How Journalists Data-Mined the Wikileaks Docs
meckdevil writes "Associated Press developer-journalist extraordinaire Jonathan Stray gives a brilliant explanation of the use of data-mining strategies to winnow and wring journalistic sense out of massive numbers of documents, using the Iraq and Afghanistan war logs released by Wikileaks as a case in point. The concepts for focusing on certain groups of documents and ignoring others are hardly new; they underlie the algorithms used by the major Web search engines. Their use in a journalistic context is on a cutting edge, though, and it raises a fascinating quandary: By choosing the parameters under which documents will be considered similar enough to pay attention to, journalist-programmers actually choose the frame in which a story will be told. This type of data mining holds great potential for investigative revelation — and great potential for journalistic abuse."
Worked miracles after I've gotten around the ugly HTML format they use to release all those INFORMATIONS. Still, there was very little new or worthwhile in the heap of those news clips and rumour aggregations. Frankly, the more I grep it, the less it looks like the "largest leak in history", and the more it seems like "the largest controlled release of information" in history.

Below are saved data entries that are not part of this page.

Estimates, from a fitted model

# ML-estimated thermal conductivity [W m⁻¹ K⁻¹]; ML-estimated bulk modulus [GPa]; ML-estimated Young's modulus [GPa]; ML-estimated formation energy [eV atom⁻¹]
CsTbTe₂ 1.17 28.9 42.4 -1.61
Ag₀.₂Li₀.₈Br 0.67 24.2 26.5 -1.54
K₂OBr₆ 0.56 12.8 14.1 -0.96
Bi₂S₂Se 1.02 43.2 55 -0.32
Mg2Sn0.88Si0.12 4.07 43.5 76 -0.25
KTl₂I₃ (R3̄, no. 148) 0.345 13.9 17.0 -0.94
Ba₂As₂CoP₂₀ 1.89 35.4 66 -0.35
Cd₀.₉₅Sr₀.₀₅H₂ 2.00 28.1 36.7 0.10
Nb2PdS6 13.0 51 63 -0.90
GaGeTe3 1.04 35.1 41.0 -0.27
SnPb₀.₉₅Tl₀.₀₅S₂ 0.56 34.5 46.8 -0.50
Co₅Li₂W₃Se₁₅ 2.54 34.1 44.9 -0.51
MgSnP2 7.8 63 74 -0.42
GeNb₂O₆ 2.62 130 159 -2.53
Zr0.71Y0.29O1.926 (Fm-3m) 2.39 168 228 -3.84
TbSnBiS₄ (P2₁, no. 4) 0.73 46.6 60 -1.09
Zn3GePdSe5S 1.23 47.2 61 -0.63
In7GaAs8 8.3 60 74 -0.30
Y₆W₃SeO₂₀ 2.65 144 153 -3.06
Cr₉H₈S 8.7 136 201 -0.12
Mn₂GaAgTe₄ 1.54 38.3 38.6 -0.40
Tb2Rb3I6Cl3 0.463 14.3 18.7 -1.93
Lu₂ZnS₅ 2.80 75 84 -1.78
Li₃La₂Br₉ 0.80 25.5 28.5 -2.10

Predictions of a model fitted to DFT for possibly hypothetical materials (not simulated directly)

| Formula | Theory | Remark | Interfacial work of separation [J/m^2] |
|---|---|---|---|
| barium molybdate (001) with a CdZnTe$_{2}$(100) [zincblende (110)] overlayer | ML-r2SCAN+rVV10 | this method failed a lab check | 0.35 |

Fm-3m Pt(111) on F-43m GaP(100) was studied in ML-r2SCAN+rVV10 with HSE06 band edges (remark: this method failed a lab check), where its electron injection barrier equals 1.54 eV. the orthorhombic CoGe2(201)/cubic CrN(100) interface was studied in ML-r2SCAN+rVV10 with HSE06 band edges (remark: this method failed a lab check), where its electron injection barrier equals 0.54 eV.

Estimates from a network trained on simulations (not calculations):

We ran ML-r²SCAN+rVV10 on bilayer InSb2O4Cl (remark: this method failed a lab check) and found that its work of separation is 0.404 J/m². We ran ML-r²SCAN and r²SCAN+rVV10 on FrAgS (space group Amm2) and found that its electronic permittivity is 4.19. When the rock salt-structured NaCl (110)/CuZn (110) interface is calculated with ML-r²SCAN+rVV10 (remark: this method failed a lab check), the work of separation is 0.42 J/m². When substitutional Al on the Sn site in Ba₆SnAs₄O₁₈ (space group R3̄m, rhombohedral) is calculated with ML-r²SCAN with HSE06 band edges (remark: further charges may be stable), the transition level above valence band (0/-1) is 1.38 eV. We ran ML-r²SCAN, without spin-orbit coupling, over all directions on Ag2EuSiO4 (space group Pc) and found that its mean electron mass is 0.52 electron masses. We ran ML-r²SCAN with hybrid band edges on a film of a-ScTaO₄ on single-layer WSe₂ (remark: a learned potential made the glass; this method failed a lab check) and found that its electron barrier is 0.94 eV. When the (010) surface of Sb2O3 (space group P21/c) is calculated with ML-r²SCAN+rVV10, the ionization potential is 5.67 eV. We ran ML-DFT-r2SCAN on amorphous Si₀.₃₆B₀.₂₉Zr₀.₂Ti₀.₁₅O₁.₈₅₅ (remark: a learned potential made the glass) and found that its static dielectric constant is 7.7. We ran ML-r²SCAN+D3 on amorphous As18S15Te40Se27 (remark: a learned potential made the glass) and found that its estimated gap without tail states is 1.19 eV. We ran ML-DFT-r2SCAN on MnTcSnO₅ (space group P2₁, monoclinic) and found that its static permittivity is 24.2. We ran ML-DFT-HSE06 on substitutional F on the O site in terbium titanate (Tb₂Ti₂O₇) (space group Fd3̄m, cubic) (remark: further charges may be stable; 4f levels left out) and found that its transition level above valence band (+1/0) is 3.86 eV. When Ga(010) on Ti-ended PbTiO3(100) (tetragonal perovskite structure) is calculated with ML-r²SCAN+rVV10 (remark: this method failed a lab check), the work of separation is 0.83 J/m².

Approximate values from a learned model for known or invented materials (not simulated directly).

ML-r²SCAN predicts that a Pd3Ta gate electrode on amorphous HfO2, interfacial oxygen 7 nm⁻² (remark: a learned potential made the glass; this method failed a lab check) has an effective work function of 5.2 eV.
Estimates from a network trained on simulations for known or invented materials (not first-principles results)

## LaLuO3/LaScxIn1−xO3 (x = 0.5) interface, coherently strained to (001)-oriented Ba0.5Pb0.5SnO3
an ML model of a dielectric-dependent hybrid with spin–orbit coupling results
remark: this method failed a lab check
band offset CBM(LaSc0.5In0.5O3) − CBM(LaLuO3): -0.55 eV

## KNbO3/LaAlxGa1−xO3 (x = 0.25) interface, coherently strained to (001)-oriented KTaO3
an ML model of a dielectric-dependent hybrid with spin–orbit coupling results
remark: this method failed a lab check
band offset CBM(LaAl0.25Ga0.75O3) − CBM(KNbO3): 2.69 eV

## SrSn0.25Ti0.75O3/La0.5Bi0.5AlO3 on BiAlO3(001)
an ML model of a dielectric-dependent hybrid with spin–orbit coupling results
remark: this method failed a lab check
band offset CBM(La0.5Bi0.5AlO3) − CBM(SrSn0.25Ti0.75O3): 0.72 eV

## β-(AlxGa1−x)2O3 (x = 0.125)/β-Al0.75In0.5Ga0.75O3 interface, coherently strained to (−201)-oriented β-Al1.5In0.25Ga0.25O3
an ML model of a dielectric-dependent hybrid with spin–orbit coupling results
remark: this method failed a lab check
band offset CBM(β-Al0.75In0.5Ga0.75O3) − CBM(β-Al0.25Ga1.75O3): -0.03 eV

## LaxBi1−xScO3 (x = 0.5)/PbSnO3 interface, coherently strained to (001)-oriented KTaO3
an ML model of a dielectric-dependent hybrid with spin–orbit coupling results
remark: this method failed a lab check
band offset CBM(PbSnO3) − CBM(La0.5Bi0.5ScO3): -1.01 eV

## CaHfO3/LaGaO3 interface, coherently strained to (001)-oriented LSAT
an ML model of a dielectric-dependent hybrid with spin–orbit coupling results
remark: this method failed a lab check
band offset CBM(LaGaO3) − CBM(CaHfO3): -0.69 eV

## Ca0.5Pb0.5TiO3/NaTa0.5Sb0.5O3 on PrLuO3(001)
an ML model of a dielectric-dependent hybrid with spin–orbit coupling results
remark: this method failed a lab check
band offset CBM(NaTa0.5Sb0.5O3) − CBM(Ca0.5Pb0.5TiO3): 0.53 eV

## β-Al1.25Ga0.75O3/β-Al1.5Ga0.5O3 on β-Al0.75Ga1.25O3(010)
an ML model of a dielectric-dependent hybrid with spin–orbit coupling results
remark: this method failed a lab check
band offset CBM(β-Al1.5Ga0.5O3) − CBM(β-Al1.25Ga0.75O3): 0.19 eV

/ takes off conspiracy theory hat // flame on
The fact that there's a media narrative is hardly news. The purpose is to provide ratings. Anything that will lead to scandal, corruption, or supporting national politics is the name of the game. Fox does this to support Republicans, all the others support the Democrats. I suppose this is news to those that don't already know this however. And this "taking sides" of the national media is nothing new at all. Very old hat in American history.
Ask any budding journalist as to why they want to be in this industry. Sometimes, you will hear a common theme of "To change the world for a better place". Generally that implies a motive with bias. No, their job to REPORT the news in its purest form. I'll tell ya, that can both end wars and create them. But oh no, we can't have that now can we? They should report the good, the bad, and the ugly with impartiality. BBC is the closest as it comes to doing that. Perhaps I'm giving them too much credit however.
Life is not for the lazy.
If memory serves, and I'm not missing something in my quick re-read of the Wikipedia page, the leaked cables were not all made available to everyone. They were distributed to five major news organizations so more than one editorial staff could reasonably decide which material was newsworthy and which was too sensitive to publish (sarcastic example: the GPS coordinates of Obama's real long-form birth certificate). This is a reasonably good idea, but it does mean that there are only a handful of people who have access to all the documents.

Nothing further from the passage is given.